■ **Given passage**
★ ★ ★

Maintenance¶

Planned Maintenance¶

Most maintenance is performed during regular hours with no interruption to service. System wide maintenance is usually planned ahead of time and is scheduled for Wednesdays from 8:00 AM to 5:00 PM with at least 10 days notice. These will be planned to occur four times per year.

Maintenance windows represent periods when UITS may choose to drain the queues of running jobs and suspend access to the cluster operation for HPC maintenance purposes.

The notification will describe the nature and extent (partial or full) of the interruptions of HPC services.

System-wide Maintenance¶

Impacts to job queues

During system-wide maintenance cycles, jobs queues are impacted before and during maintenance. Jobs submitted whose runtimes would overlap with maintenance are held until maintenance is concluded.

Some maintenance cycles require the entire system to be taken offline. In preparation, batch queues will be modified prior to scheduled downtimes to hold jobs which request more wallclock time than remains before the shutdown. Held jobs will be released to run once maintenance concludes.

Rolling maintenance¶

Impacts to job queues

During rolling maintenance cycles, job queues are impacted during and after maintenance. All nodes are drained, meaning they cannot accept new jobs and must allow running jobs to complete before they can be updated, rebooted, and put back online. The system may be slower to accept new jobs for 10 days following these maintenance cycles.

★ ★ ★

■ **Task goal**
For each statement, say whether it agrees with the text on HPC maintenance; answer yes or no and quote the deciding words exactly.
1. System-wide maintenance is planned to take place six times per year.
2. Held jobs are released to run after maintenance concludes.
3. During rolling maintenance, drained nodes can still accept new jobs.

★ ★ ★

formula, symmetry, case, experimental value, functional, remark, atomic volume [Å³ per atom]
tetragonal YTaO4, #115, -, YTaO4 (P2/c): volume 12.21 Å³/atom (diffraction), PET-OMat-S (machine-learned potential), -, 11.7
orthorhombic PbSe, #63, at a pressure of 4 GPa, "PbSe (Fm-3m) at ambient pressure: volume 28.67 Å³/atom (298 K, diffraction)", GFN1-xTB (tight binding), doubtful: it relaxed to a cell whose proportions differ from the given one's by over 8%, 24.4
hexagonal HfN, #194, initialized in the P63/mmc phase, HfN (Fm-3m): volume 11.53 Å³/atom (diffraction), DFT-PBEsol, -, 11.3
monoclinic AgBiPCl, #6, at a pressure of 1.5 GPa, -, DFT (LDA), doubtful, 21.2
monoclinic SnSi3CGe3, #8, -, -, PET-OMAD-S+D3(BJ) (machine-learned potential), -, 18.8
tetragonal CsPb4As3, #123, -, -, PET-MAD-S 1.6 (machine-learned potential), doubtful: it relaxed to a cell whose proportions differ from the given one's by over 8%, 34.8
rhombohedral AgAlO2, #160, -, AgAlO2 (P63/mmc): volume 11.09 Å³/atom (diffraction), MACE-MPA-0 (machine-learned potential), -, 11.2
spinel ZnSc2O4, -, -, -, r2SCAN+D3(BJ), -, 11.8
orthorhombic CuSe, #63, -, CuSe (P63/mmc): volume 19.31 Å³/atom (diffraction), DFT-PBE, -, 20.1
orthorhombic MnSe, #36, -2% strain applied along the [010] axis, unstrained MnSe (P63mc): volume 24.70 Å³/atom (diffraction), DFT-PBEsol, -, 22.9
trigonal YScO3, #156, -, -, DFT-PBE, -, 12.6
trigonal TlNiAlF6, #163, -, -, PBE+U, -, 13.0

★ ★ ★

■ **Exercise response**
1. No: "These will be planned to occur four times per year."
2. Yes: "Held jobs will be released to run once maintenance concludes."
3. No: "All nodes are drained, meaning they cannot accept new jobs"